QUESTIONS TO ANSWER -
**1.** According to the article on the Kingdom Trust fine, how many pages long is the report that says the company violated the Bank Secrecy Act?
**2.** List the full name of every individual person mentioned in the article on the Kingdom Trust fine, leaving out job titles.

DOCUMENT PASSAGE -

SIOUX FALLS, S.D. (KELO) – A South Dakota-chartered trust company has been fined by the U.S. Department of Treasury.
The Kingdom Trust Company, which was established in 2010 with a listed address in Sioux Falls, has been fined $1.5 million after the Financial Crimes Enforcement Network (FinCEN) completed a civil enforcement investigation. FinCEN announced the fine in a news release.
A 32-page report says The Kingdom Trust Company violated the Bank Secrecy Act and its regulations. The report says Kingdom Trust is headquartered in Sioux Falls, but has a trust services office in Murrary, Kentucky where most of its 80 employees work. You can view the report below.
State law requires trust companies to have a South Dakota resident as a trust officer or key employee. A trust company also must have office space in South Dakota, and a majority of its board must meet at least twice annually in South Dakota.
During the time period of Feb. 15, 2016 to March 15, 2021, federal investigators say “one single employee was responsible for conducting daily reviews of all the prior day’s transactions to identify any potentially suspicious transactions” for Kingdom Trust.
“FinCEN has identified hundreds of suspicious transactions for which Kingdom Trust failed to timely and accurately file a SAR (suspicious activity reports),” the report said.
Federal investigators say Kingdom Trust admitted willfully it failed to accurately and timely report hundreds of transactions.
“Kingdom Trust had virtually no process to identify and report suspicious transactions, resulting in it processing over $4 billion in international wires with essentially no controls,” FinCEN’s Acting Director Himamauli Das said in a release. “This enforcement action is an important statement that we will not tolerate trust companies with weak compliance programs that fail to identify and report suspicious activities, particularly with respect to high-risk customers whose businesses pose an elevated risk of money laundering.”
Timothy Kuhman is the registered agent for The Kingdom Trust Company which has a status of “good standing” with the Business Filings Division under the Secretary of State’s office. The Kingdom Trust Company’s 2022 annual report to the Secretary of State’s office was filed Oct. 21, 2022 and the next annual report is due Dec. 1, 2023. The Secretary of State’s role is ministerial in collecting annual reports for businesses.
KELOLAND News reached out to The Kingdom Trust Company, the South Dakota Department of Labor and Regulation and the Secretary of State’s office regarding the federal fine against The Kingdom Trust Company. Any response will be added to this story.
Bret Afdahl, Division of Banking Director, sent KELOLAND News an emailed statement about how the state regulates trust companies.
“The South Dakota Division of Banking conducts regular examinations of each trust company chartered in South Dakota. Each examination includes a review of Bank Secrecy Act and Anti-Money Laundering compliance programs,” Afdahl said. “The Division has an information sharing agreement in place with FinCEN and regularly shares information with them. Primary enforcement authority for the Bank Secrecy Act rests with FinCEN. The Division considers any publicly available and confidential information as it examines and rates each company and as it considers supervisory actions.”
Tom Simmons, a law professor at the University of South Dakota’s Knudson School of Law and member of the South Dakota Task Force on Trust Administration. He said the investigation and fine is good for the trust industry in South Dakota by proving there is oversight on trust companies.
“There’s a sense, because a trust is kind of an opaque idea, that if you put money in a trust that it kind of disappears from regulatory oversight or taxation. That’s far, far from the case,” Simmons said. “You’re not only just following these regulations, you’re seeing those of your competitors who aren’t charged with it. I think that that really helps build a culture of compliance.”

RAW DATA -

Simulation summary

Compound & Space group & System & observed & Functional & Remark & Result \\
\hline
SnGeO2 & P4/nmm & neutral Ge vacancy, 32-atom cell, from the pure elements & - & LDA & - & formation energy 1.12 eV \\
Ti2N2ClBr & R3m & sheet, 3 layers & - & LDA & doubtful & electron affinity 5.18 eV \\
Hf3Ge2 & P4/mbm & - & - & LDA & - & density of states within about 0.4 eV of the Fermi level 0.651 states/eV per atom \\
Ti5CN4 & C2/m & neutral Ti vacancy (next to 1 C and 5 N), 30-atom cell, from the pure elements & - & PBEsol & - & formation energy 4.43 eV \\
MnCoPdNi (110) surface & Pmm2 & 4.2-Å-thick slab & - & PBEsol & - & magnetic moment 1.66 μB per atom \\
NaCl-type SnSe & - & - & volume = 27.27 Å³/atom (diffraction) & PET-OMat-S (machine-learned potential) & - & volume 27.8 Å³ per atom \\
gamma-MoNi$_3$ & - & - & a = 4.228, b = 5.064, c = 4.448 Å (diffraction, on the paper's own axes) & LDA & - & lattice constant a 4.141 Å; lattice constant b 4.918 Å; lattice constant c 4.364 Å; density 10.16 g/cm³; mean distance to the nearest neighbour 2.452 Å; shortest distance between two atoms 2.444 Å \\
Na$_2$Sb$_4$O$_{11}$ & R$\bar{3}$c & - & - & r2SCAN & - & lattice constant a 6.235 Å; lattice constant c 35.65 Å \\
MgZrRuGa (110) surface & F$\bar{4}$3m & 6.8-Å-thick slab & - & PBE & doubtful: it includes the strain energy of another functional's geometry & surface energy 1.44 J/m² \\
rhombohedral BiAlO$_3$ & R3c & - & - & HSE06@PBE & - & computed widest gap near the Fermi level 3.915 eV; computed gap between filled and empty levels 3.915 eV \\
LiCdPtSn & F$\bar{4}$3m & - & - & rSCAN & - & density of states within about 0.4 eV of the Fermi level 0.248 states/eV per atom \\
GeSc2Te4 & I-4m2 & - & - & PBEsol & - & lattice constant a 5.826 Å; lattice constant c 11.52 Å; density 5.715 g/cm³; mean distance to the nearest neighbour 2.881 Å; shortest distance between two atoms 2.849 Å \\
Sc$_3$CuS$_3$TeSe & P$\bar{6}$ & - & - & PBE & - & hole mass (harmonic mean over directions) 0.792 m_e; shear modulus (Hill average) 4.06 GPa; Young's modulus (Hill average) 11.79 GPa; highest zone-centre vibration of the computed cell 370.9 cm⁻¹; energy of mixing from Sc3CuS3Se2 and Sc3CuS3Te2 in the P-62m structure -3.448 meV/atom; Poisson's ratio (Hill average) 0.452 \\
Si$_5$C$_4$Ge & Cm & B$_\text{Si}$ defect (site 3 of 5), 1-in-15 replacement & - & PBEsol & - & density of states within about 0.4 eV of the Fermi level 0.068 states/eV per atom \\
dhcp Al & P63/mmc & (0001) surface, 6.9 Å film & - & rSCAN & doubtful & density of states within about 0.2 eV of the Fermi level 0.267 states/eV per atom \\
antiperovskite Ca$_3$NBi & - & - & - & PET-OMAD-S (machine-learned potential) & - & formation energy -1.13 eV per atom \\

DFT results

hybrid DFT (HSE06) predicts that SrTh(BO₃)₂ (Pmn2₁) has a static dielectric constant of 16.1.
hybrid DFT (HSE06) gives La2MoO6 (I-42m) a static dielectric constant of 14.3.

EXERCISE SOLUTIONS -
**1.** 32 pages

**2.** Himamauli Das, Timothy Kuhman, Bret Afdahl, Tom Simmons